REQUIREMENT — Word for word, return the lines from the top of the listing to the line containing "Mg -4.673 -4.526 10.045", both ends included, and no others.

DATA TO PROCESS —
Relaxed structures: Mg14ZnGa

One point defect at a time was put into Mg14ZnGa: Zn-on-Mg antisite (next to 1 Ga, 10 Mg and 1 Zn); Zn interstitial; H interstitial. The perfect cell has 48 atoms. Its lattice was held, and the atoms relaxed.

A neutral Zn-on-Mg antisite (next to 1 Ga, 10 Mg and 1 Zn) in Mg14ZnGa (P-6m2), 48-atom cell, relaxed in r2SCAN:
48
Lattice="0 0 10.051 -9.3847 5.4182 0 0 -10.8365 0" pbc="T T T"
Zn -6.259 -7.205 0.008
Mg -3.112 -7.232 0.016
Mg -7.85 -4.456 0.041
Mg -1.55 -4.526 0.016
Mg -6.322 -1.81 0.041
Zn -3.146 -1.814 0.008
Mg -4.713 0.883 0.006
Mg -9.378 3.641 0.006
Mg -4.705 -8.116 2.504
Mg -1.416 -8.135 2.507
Mg -9.367 -5.385 2.509
Mg -6.253 -5.418 2.5
Mg -3.099 -5.435 2.513
Zn -7.74 -2.756 2.468
Mg -4.691 -2.712 2.5
Mg -1.58 -2.704 2.504
Mg -9.304 -0.124 2.507
Mg -6.276 -0.032 2.509
Mg -3.131 -0.039 2.504
Mg -7.788 2.73 2.504
Ga -6.258 -7.207 5.016
Mg -3.119 -7.231 5.017
Mg -4.676 -4.525 5.03
Mg -1.553 -4.52 5.017
Mg -7.854 -4.448 4.969
Mg -6.331 -1.811 4.969
Ga -3.144 -1.813 5.016
Mg -7.814 0.936 5.032
Mg -4.714 0.881 5.022
Mg -1.59 0.881 5.032
Mg -9.377 3.642 5.022
Ga -0.018 -7.214 5.051
Mg -0.001 -10.825 7.539
Mg -6.275 -5.435 7.547
Mg -3.123 -5.421 7.541
Mg -7.855 -2.689 7.543
Mg -4.687 -2.685 7.547
Mg -6.267 -0.005 7.539
Mg -3.142 -0.035 7.55
Mg -7.797 2.739 7.55
Mg -1.549 -8.116 7.557
Mg -0.002 -5.436 7.557
Mg -1.599 -2.689 7.553
Mg -4.728 2.729 7.553
Zn -0.003 -7.222 10.043
Mg -4.673 -4.526 10.045
Mg -7.811 0.938 10.049
Mg -1.589 0.877 10.049

A neutral Zn-on-Mg antisite (next to 1 Ga, 10 Mg and 1 Zn) in Mg14ZnGa (P-6m2), 48-atom cell, relaxed in PBEsol:
48
Lattice="0 0 10.0302 -9.3796 5.4153 0 0 -10.8307 0" pbc="T T T"
Zn -6.257 -7.201 0.008
Mg -3.11 -7.227 0.015
Mg -1.55 -4.524 0.015
Mg -7.849 -4.449 0.046
Mg -6.325 -1.809 0.046
Zn -3.145 -1.811 0.008
Mg -4.71 0.879 0.005
Mg -9.37 3.639 0.005
Mg -4.703 -8.11 2.495
Mg -1.415 -8.131 2.494
Mg -9.362 -5.383 2.505
Mg -6.25 -5.413 2.491
Mg -3.096 -5.433 2.509
Zn -7.746 -2.748 2.471
Mg -4.69 -2.711 2.491
Mg -1.581 -2.703 2.495
Mg -9.298 -0.124 2.494
Mg -6.272 -0.031 2.505
Mg -3.13 -0.041 2.496
Mg -7.783 2.731 2.496
Ga -6.257 -7.201 5.008
Mg -3.116 -7.228 5.005
Ga -0.009 -7.215 5.026
Mg -4.676 -4.521 5.021
Mg -1.552 -4.518 5.005
Mg -7.845 -4.448 4.959
Mg -6.323 -1.813 4.959
Ga -3.145 -1.812 5.008
Mg -7.812 0.934 5.019
Mg -4.71 0.884 5.012
Mg -1.588 0.883 5.019
Mg -9.374 3.637 5.012
Mg 0 -10.819 7.523
Mg -1.547 -8.112 7.543
Mg -6.272 -5.431 7.538
Mg -3.122 -5.418 7.524
Mg -0.002 -5.435 7.543
Mg -7.85 -2.688 7.53
Mg -4.686 -2.683 7.538
Mg -1.599 -2.687 7.541
Mg -6.263 -0.006 7.523
Mg -3.141 -0.036 7.535
Mg -7.792 2.738 7.535
Mg -4.725 2.728 7.541
Zn 0 -7.22 10.024
Mg -4.671 -4.524 10.025
Mg -7.806 0.938 10.027
Mg -1.588 0.876 10.027

A neutral Zn interstitial in Mg14ZnGa (P-6m2), 48-atom cell, relaxed in r2SCAN:
49
Lattice="0 0 10.051 -9.3847 5.4182 0 0 -10.8365 0" pbc="T T T"
Mg -3.066 -7.253 0.033
Zn -3.057 -1.728 0.027
Mg -1.5 0.861 0.002
Mg -1.55 -4.551 0.056
Mg -9.294 3.551 0.116
Zn -6.559 2.588 0.598
Mg -6.249 -5.528 2.296
Mg -7.841 -2.671 2.383
Mg -1.526 -8.141 2.515
Mg -3.151 -5.419 2.507
Mg -1.656 -2.695 2.546
Mg -4.707 -2.596 2.514
Mg -3.109 -0.012 2.527
Mg -6.299 0.11 2.465
Mg -9.372 5.405 2.501
Mg -4.676 -8.13 2.601
Mg -0.062 -5.481 2.641
Mg -7.952 2.684 2.802
Mg -7.865 -4.478 4.887
Mg -4.703 -4.487 4.897
Mg -1.561 -9.922 5.027
Ga -6.267 -7.21 5.028
Mg -3.092 -7.183 5.037
Ga -0.031 -7.238 5.027
Mg -6.338 -1.776 4.969
Ga -3.121 -1.774 5.021
Mg -4.706 0.855 5.029
Mg -1.634 -4.448 5.077
Mg -7.846 0.899 5.148
Mg -0.053 -1.777 5.157
Mg -6.301 -5.268 7.245
Mg -4.658 -2.617 7.411
Mg -1.556 -8.132 7.547
Mg -0.111 -5.456 7.522
Mg -7.887 -2.62 7.494
Mg -6.263 0.022 7.546
Mg -3.085 -0.027 7.525
Mg -4.691 2.702 7.48
Mg -9.36 -5.416 7.55
Mg -3.244 -5.429 7.579
Mg -1.59 -2.704 7.673
Mg -7.72 2.756 7.734
Zn -5.65 -6.444 9.465
Mg -7.752 -4.513 9.937
Zn -0.063 -7.324 10.028
Mg -4.492 -4.188 10.045
Mg -6.219 -1.813 9.989
Mg -8.02 0.538 10.045
Mg -4.595 0.797 10.024

A neutral Zn interstitial in Mg14ZnGa (P-6m2), 48-atom cell, relaxed in PBEsol:
49
Lattice="0 0 10.0302 -9.3796 5.4153 0 0 -10.8307 0" pbc="T T T"
Mg -3.058 -7.248 0.03
Zn -3.053 -1.722 0.03
Mg -1.5 0.86 0.001
Mg -1.545 -4.551 0.056
Mg -9.29 3.549 0.116
Zn -6.567 2.582 0.595
Mg -6.246 -5.53 2.29
Mg -7.839 -2.668 2.377
Mg -1.523 -8.135 2.508
Mg -3.149 -5.417 2.504
Mg -1.658 -2.691 2.536
Mg -4.705 -2.593 2.514
Mg -3.11 -0.013 2.52
Mg -6.299 0.112 2.459
Mg -9.367 5.404 2.496
Mg -4.673 -8.125 2.586
Mg -0.06 -5.478 2.635
Mg -7.953 2.686 2.8
Mg -7.862 -4.472 4.877
Mg -4.703 -4.485 4.888
Mg -1.561 -9.917 5.015
Ga -6.26 -7.207 5.017
Mg -3.093 -7.18 5.027
Ga -0.031 -7.234 5.015
Mg -6.336 -1.773 4.959
Ga -3.122 -1.772 5.012
Mg -4.704 0.859 5.015
Mg -1.635 -4.444 5.067
Mg -0.057 -1.776 5.15
Mg -7.843 0.902 5.138
Mg -6.3 -5.264 7.231
Mg -4.654 -2.618 7.397
Mg -1.553 -8.127 7.53
Mg -0.113 -5.455 7.502
Mg -9.355 -5.414 7.535
Mg -7.884 -2.619 7.484
Mg -6.259 0.022 7.529
Mg -3.083 -0.028 7.509
Mg -4.688 2.7 7.469
Mg -3.244 -5.425 7.563
Mg -1.591 -2.702 7.66
Mg -7.71 2.756 7.725
Zn -5.638 -6.436 9.45
Mg -7.747 -4.515 9.918
Zn -0.065 -7.33 10.003
Mg -4.478 -4.18 10.029
Mg -6.209 -1.815 9.97
Mg -8.017 0.522 10.019
Mg -4.595 0.8 10.002

A neutral H interstitial in Mg14ZnGa (P-6m2), 48-atom cell, relaxed in r2SCAN:
{"group": "P31m", "cell": {"a": 10.836, "c": 10.051}, "sites": [["Ga", "3c", 0, 0.6707, 0.5011], ["H", "1a", 0, 0, 0.6093], ["Mg", "3c", 0, 0.1675, 0.9993], ["Mg", "3c", 0, 0.1679, 0.4993], ["Mg", "3c", 0, 0.3334, 0.7504], ["Mg", "3c", 0, 0.3338, 0.2498], ["Mg", "3c", 0, 0.8299, 0.7521], ["Mg", "3c", 0, 0.8305, 0.2484], ["Mg", "6d", 0.1639, 0.6667, 0.7515], ["Mg", "6d", 0.164, 0.6672, 0.2498], ["Mg", "6d", 0.1657, 0.5007, 0.5005], ["Mg", "6d", 0.1662, 0.4997, 0.0004], ["Zn", "3c", 0, 0.6653, 0.0012]]}

A neutral H interstitial in Mg14ZnGa (P-6m2), 48-atom cell, relaxed in PBEsol:
{"group": "P31m", "cell": {"a": 10.831, "c": 10.03}, "sites": [["Ga", "3c", 0, 0.3297, 0.4991], ["H", "1a", 0, 0, 0.3877], ["Mg", "3c", 0, 0.1695, 0.7518], ["Mg", "3c", 0, 0.1702, 0.2477], ["Mg", "3c", 0, 0.666, 0.7502], ["Mg", "3c", 0, 0.6665, 0.2497], ["Mg", "3c", 0, 0.8319, 0.501], ["Mg", "3c", 0, 0.8325, 0.0006], ["Mg", "6d", 0.1638, 0.4971, 0.2482], ["Mg", "6d", 0.1639, 0.4967, 0.7506], ["Mg", "6d", 0.1659, 0.6651, 0.4995], ["Mg", "6d", 0.1662, 0.6664, 0.9996], ["Zn", "3c", 0, 0.335, 0.9988]]}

EXERCISE RESULT —
Relaxed structures: Mg14ZnGa

One point defect at a time was put into Mg14ZnGa: Zn-on-Mg antisite (next to 1 Ga, 10 Mg and 1 Zn); Zn interstitial; H interstitial. The perfect cell has 48 atoms. Its lattice was held, and the atoms relaxed.

A neutral Zn-on-Mg antisite (next to 1 Ga, 10 Mg and 1 Zn) in Mg14ZnGa (P-6m2), 48-atom cell, relaxed in r2SCAN:
48
Lattice="0 0 10.051 -9.3847 5.4182 0 0 -10.8365 0" pbc="T T T"
Zn -6.259 -7.205 0.008
Mg -3.112 -7.232 0.016
Mg -7.85 -4.456 0.041
Mg -1.55 -4.526 0.016
Mg -6.322 -1.81 0.041
Zn -3.146 -1.814 0.008
Mg -4.713 0.883 0.006
Mg -9.378 3.641 0.006
Mg -4.705 -8.116 2.504
Mg -1.416 -8.135 2.507
Mg -9.367 -5.385 2.509
Mg -6.253 -5.418 2.5
Mg -3.099 -5.435 2.513
Zn -7.74 -2.756 2.468
Mg -4.691 -2.712 2.5
Mg -1.58 -2.704 2.504
Mg -9.304 -0.124 2.507
Mg -6.276 -0.032 2.509
Mg -3.131 -0.039 2.504
Mg -7.788 2.73 2.504
Ga -6.258 -7.207 5.016
Mg -3.119 -7.231 5.017
Mg -4.676 -4.525 5.03
Mg -1.553 -4.52 5.017
Mg -7.854 -4.448 4.969
Mg -6.331 -1.811 4.969
Ga -3.144 -1.813 5.016
Mg -7.814 0.936 5.032
Mg -4.714 0.881 5.022
Mg -1.59 0.881 5.032
Mg -9.377 3.642 5.022
Ga -0.018 -7.214 5.051
Mg -0.001 -10.825 7.539
Mg -6.275 -5.435 7.547
Mg -3.123 -5.421 7.541
Mg -7.855 -2.689 7.543
Mg -4.687 -2.685 7.547
Mg -6.267 -0.005 7.539
Mg -3.142 -0.035 7.55
Mg -7.797 2.739 7.55
Mg -1.549 -8.116 7.557
Mg -0.002 -5.436 7.557
Mg -1.599 -2.689 7.553
Mg -4.728 2.729 7.553
Zn -0.003 -7.222 10.043
Mg -4.673 -4.526 10.045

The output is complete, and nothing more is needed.